Skip to main content

An unopinionated parser for ICU MessageFormat.

Project description

pyicumessageformat

An unopinionated library for parsing ICU MessageFormat messages into both ASTs and, optionally, token lists.

This library is mainly a re-implementation of the JavaScript library format-message-parse with a few extra configuration flags.

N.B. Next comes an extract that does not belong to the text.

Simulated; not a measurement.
{"formula": "Sc6CuAu5", "space_group": "Cmmm", "property": "electric field gradients and quadrupole couplings", "method": {"name": "r²SCAN", "program": "dft", "known_error": "In our tests on 74 crystals, 83 quadrupole couplings of various elements lay typically 10% from the measured ones, and within 25% four times in five, though small ones can be far off."}, "notes": ["The gradients are for atoms at rest. Vzz is the tensor's principal value of largest size. A coupling is the size of eQVzz/h, for the isotope's tabulated quadrupole moment Q (Stone, IAEA, INDC(NDS)-0833, 2021). A site's number counts its element's sites in the structure's order. The gradients are calculated with harder PAW data than usual, which can change the gradients at elements other than Au by about a tenth.", "Spin–orbit coupling is left out, which can move the gradients at and beside Au. In our tests it moved some heavy elements' by next to nothing, and Bi's in Bi₂Se₃ by over half."], "caution": "Some of these results are doubtful; see the notes after them.", "values": {"sites": {"Sc1": {"Vzz_1e21_V_per_m2": 0.52, "asymmetry": 0.81, "isotope": "45Sc", "quadrupole_coupling_size_MHz": 2.76, "highest_NQR_line_MHz": 0.549}, "Sc2": {"Vzz_1e21_V_per_m2": 1.12, "asymmetry": 0.38, "isotope": "45Sc", "quadrupole_coupling_size_MHz": 5.94, "highest_NQR_line_MHz": 1.25}, "Cu": {"Vzz_1e21_V_per_m2": 0.74, "asymmetry": 0.02, "isotope": "63Cu", "quadrupole_coupling_size_MHz": 3.95, "highest_NQR_line_MHz": 1.97}}}, "structure": {"cell": {"a": 4.736, "b": 14.32, "c": 6.738}, "sites": [["Sc", "4k", 0, 0, 0.2506], ["Sc", "8n", 0, 0.335, 0.2454], ["Cu", "2b", 0.5, 0, 0], ["Au", "2c", 0.5, 0, 0.5], ["Au", "4i", 0, 0.155, 0], ["Au", "4j", 0, 0.1733, 0.5]], "relaxed_in": "r²SCAN", "starting_structure": "a calculated one from the Alexandria database"}, "ground_state": {"method": "r²SCAN", "program": "dft", "energy_above_hull_meV_per_atom": 3, "magnetic_order": "none"}, "notes_on_the_results": {"notes": ["At Au3, a coarser mesh of k-points changes the gradient by 12%.", "By Löwdin's projections, Au1's d orbitals hold 9.59 electrons, and dxy + dx²−y² − (dxz + dyz)/2 − dz² is +0.01, with z along the axis of Vzz; Au2's d orbitals hold 9.58 electrons, and dxy + dx²−y² − (dxz + dyz)/2 − dz² is +0.01, with z along the axis of Vzz; Au3's d orbitals hold 9.60 electrons, and dxy + dx²−y² − (dxz + dyz)/2 − dz² is 0.00, with z along the axis of Vzz. These counts move charge from anions to cations, so they compare only between sites with like neighbours, and to about 0.03 electron. A positive imbalance makes Vzz more positive, but uneven p orbitals, which aren't counted, often outweigh it.", "At Sc1, Sc2 and Cu, a coarser mesh of k-points may change the gradient by up to a quarter, or by 0.04 × 10²¹ V/m² where it is small.", "Where the asymmetry is near 1, Vzz's sign and axis say little."]}, "run_times": {"this_property": ["r²SCAN single point with electric field gradients (12 atoms, 900 k-points, 800 eV cutoff): 69 s on 16 vCPUs (AMD EPYC).", "r²SCAN single point with electric field gradients (12 atoms, 384 k-points, 800 eV cutoff): 2.0 min on 4 vCPUs (AMD EPYC).", "r²SCAN single point (12 atoms, 384 k-points): 64 s on 4 vCPUs (AMD EPYC).", "Together these used 31 vCPU-minutes."]}}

format-message-parse and pyicumessageformat are both licensed MIT.

Parser Options

from pyicumessageformat import Parser

# The following are the default values for the various available
# settings for the Parser.
parser = Parser({
    # Whether or not to include indices on placeholder objects.
    'include_indices': False,

    # Maximum depth limits the nesting depth of sub-messages. This is
    # done to avoid throwing a RecursionError.
    'maximum_depth': 50,

    # Known types that include sub-messages.
    'submessage_types': ['plural', 'selectordinal', 'select'],

    # Sub-message types that are numeric and support "#" in sub-messages.
    'subnumeric_types': ['plural', 'selectordinal'],

    # Whether or not to parse simple XML-style tags. When this is False,
    # XML-style tags will be treated as plain text.
    'allow_tags': False,

    # The type that should be set for tags. This should be set to a
    # unique value that will not overlap with any placeholder types.
    'tag_type': 'tag',

    # Whether or not to parse sub-messages for unknown types. When this
    # is set to False and an unknown type has sub-messages, a syntax
    # error will be raised.
    'loose_submessages': False,

    # Whether or not spaces should be allowed in format strings.
    'allow_format_spaces': True,

    # Whether or not the parser should require known types with
    # sub-messages to have an "other" selector.
    # See "Require Other" below in README for more details.
    'require_other': True
})

Require Other

The require_other setting has a few valid possible values.

  • True: All known sub-message types are required to have an "other" selector.
  • False: No types are required to have an "other" selector.
  • "subnumeric": All known numeric sub-message types are required to have an "other" selector.
  • "all": All types, including unknown types, with sub-messages are required to have an "other" selector.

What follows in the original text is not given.